Hacker Newsnew | past | comments | ask | show | jobs | submitlogin

If you'd like to learn more, here's an MIT research paper on fast memory allocation that has some really clever ideas: http://supertech.csail.mit.edu/papers/Kuszmaul15.pdf

Abstract:

SuperMalloc is an implementation of malloc(3) originally designed for X86 Hardware Transactional Memory (HTM). It turns out that the same design decisions also make it fast even without HTM. For the malloc-test benchmark, which is one of the most difficult workloads for an allocator, with one thread SuperMalloc is about 2.1 times faster than the best of DLmalloc, JEmalloc, Hoard, and TBBmalloc; with 8 threads and HTM, SuperMalloc is 2.75 times faster; and on 32 threads without HTM SuperMalloc is 3.4 times faster. SuperMalloc generally compares favorably with the other allocators on speed, scalability, speed variance, memory footprint, and code size.

SuperMalloc achieves these performance advantages using less than half as much code as the alternatives. SuperMalloc exploits the fact that although physical memory is always precious, virtual address space on a 64-bit machine is relatively cheap. It allocates 2 MiB chunks which contain objects all the same size. To translate chunk numbers to chunk metadata, SuperMalloc uses a simple array (most of which is uncommitted to physical memory). SuperMalloc takes care to avoid associativity conflicts in the cache: most of the size classes are a prime number of cache lines, and nonaligned huge accesses are randomly aligned within a page. Objects are allocated from the fullest non-full page in the appropriate size class. For each size class, SuperMalloc employs a 10-object per-thread cache, a per-CPU cache that holds about a level-2-cache worth of objects per size class, and a global cache that is organized to allow the movement of many objects between a per-CPU cache and the global cache using O(1) instructions. SuperMalloc prefetches everything it can before starting a critical section, which makes the critical sections run fast, and for HTM improves the odds that the transaction will commit.

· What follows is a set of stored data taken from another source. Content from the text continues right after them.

Simulation summary

Crystal  Symmetry  System  Functional  Calculated direct gap Eg,dir [eV]
Cs2PtF4Cl2  I4/mmm  -1% uniaxial strain along [001]  r²SCAN  2.343
GeGa2O4  Ama2, No. 40  +1% biaxial strain in the (010) plane  HSE12  5.101
Al4NP3  P3m1  -  B1WC  1.353
RbZnSb (rubidium zinc antimonide)  P-6m2, No. 187  -  r²SCAN  0.885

DFT results

| Formula | Method | Remark | Exchange rate per path with a surface atom at 25 °C [s⁻¹] | Exchange rate per path with a surface atom at 100 °C [s⁻¹] | Exchange rate per path with a surface atom at 250 °C [s⁻¹] | Exchange rate per path with a surface atom at 400 °C [s⁻¹] |
|---|---|---|---|---|---|---|
| lone Ru adatom on 3% biaxially compressed Cu(100) | transition-state theory on RPBE with r²SCAN+rVV10's prefactor | not checked against measurements; the prefactor is assumed, and may be tenfold off | 6.8 | 1600 | 760000 | 2.4e+07 |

Calculated properties

| formula | space group | system | theory | substitution energy [eV] |
|---|---|---|---|---|
| ScGe₂SbTe₅ | P3m1, no. 156 | indium substitutional on germanium (In_Ge) (site 2 of 2), 1-in-8 replacement | rVV10 | -0.14 |
| SnSi₂Ge₃ | P3m1, no. 156 | boron substitutional on silicon (B_Si) (site 2 of 2), 1-in-8 replacement | PET-MAD-S 1.6 (machine-learned potential) | 0.97 |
Formula & Case & Functional & Remark & Saturation coverage θ_sat (filled until no sites remain or further molecules gain over 0.6 eV less than the first) [molecules per nm²] \\
\hline
methylated amorphous SiO₂ with 2.8 Si-CH₃/nm² and 1.4 OH/nm² (model of SiOCH) & inhibitor layer of benzoic acid (bound by PhCOOH + OH* → C7H5O2* + H2O), 1.45 nm² cell & rev-vdW-DF2//r²SCAN+rVV10 & r2SCAN+rVV10 missed its lab check on layers' densities and losses; another form might fill its gaps; one patch of a glass that a learned potential made; the slab may have a lower form; this layer may not form & 0.7 \\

DFT results

According to PBEsol, with HSE06's band energies, orthorhombic ZnCd₂Se₃ [Imm2, #44] has an acoustic-phonon resistivity share ρac/ρ for electrons (nearest 5%) of 0.00 %, an electron momentum relaxation time of 63 fs, an electron mobility along the highest-mobility axis (full matrix elements) of 880 cm²/Vs, a thermopower magnitude at an electron density of 10¹⁸ cm⁻³ from the same model of 200 μV/K, a HSE06 electron DOS effective mass of 0.12 m_0 and an electron weighted mobility μw (mobility × DOS mass^(3/2)) of 36 cm²/Vs.
According to r2SCAN, YTaB4 [P6/mmm] has a ΔEf of -0.8 eV/atom.
At the r²SCAN+rVV10, averaged at 300 K level, corundum-type In₂S₃ shows a direction-averaged hole mass of 0.98 m_0.
At the r2SCAN level, the (21-30) face of hexagonal diamond Si [P6₃/mmc, #194] shows a surface formation energy of 1.4 J/m². In the lab, Si (Fd-3m) shows a surface energy of 1.24 J/m² (single crystal, solid-vapour).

[HSE06] Mg4O(SO4)3 (space group P-43m): calculated band gap = 6.8 eV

DFT results

SiC [P63mc, #186], 3SSF (9,3) on (0001), 6H polytype, stacking in Zhdanov notation, counted towards the silicon face
functional: LDA on r2SCAN geometries
change in electron potential energy across the fault in the direction of the cation face: -0.231 eV

InN [P63mc, #186], growth-type intrinsic stacking fault (I1) on (0001), ε_∥ = −2% (biaxial, in-plane, tension positive)
functional: HSE06 on r2SCAN geometries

While it has some new material, it's also not very well-written, and some of the benchmarks could be argued as being unrealistic. For example, Brad should have also included results using applications such as Redis (which by default uses jemalloc), or MongoDB, or many others. In many other scenarios not detailed in the paper, the allocator can use much more memory compared to tcmalloc.

The "Vyukov" benchmark is an invented (and I would argue, contrived) scenario that Vyukov him or herself thought of to cause memory bloat in Intel's TBB just by examining the code. Whether or not it actually occurs in a real application is debatable.

If you may have noticed, nowhere in the paper is tcmalloc mentioned :) It is still a viable alternative today.

There are many other papers I would recommend in addition to this reading, e.g., "Dynamic Storage Allocation A Survey and Critical Review" Wilson et al. despite it being quite old.

This might get me down votes, but it is wise to remember that just because work has the MIT stamp on it, doesn't mean it's always the most top-quality.


The only limitation of "Dynamic Storage Allocation A Survey and Critical Review" is that it does not include a discussion on multithreaded allocator design - because the paper predates when people really started caring. I'm unaware of a survey paper which covers that aspect of memory allocation.

(By the way: yours is a good comment! There's no need to mention you may get downvotes. We ask people not to do that, as it can tend to have a "I dare you" effect: https://news.ycombinator.com/newsguidelines.html)


> There's no need to mention you may get downvotes. We ask people not to do that, as it can tend to have a "I dare you" effect: https://news.ycombinator.com/newsguidelines.html

Oops. Sorry, I will be careful next time. Thanks for pointing that out.

> does not include a discussion on multithreaded allocator design

This is very true. tcmalloc seems to have been the earliest design with thread-local pools. jemalloc didn't originally have this design[1], and over time many allocators just adopted it, including SuperMalloc and others.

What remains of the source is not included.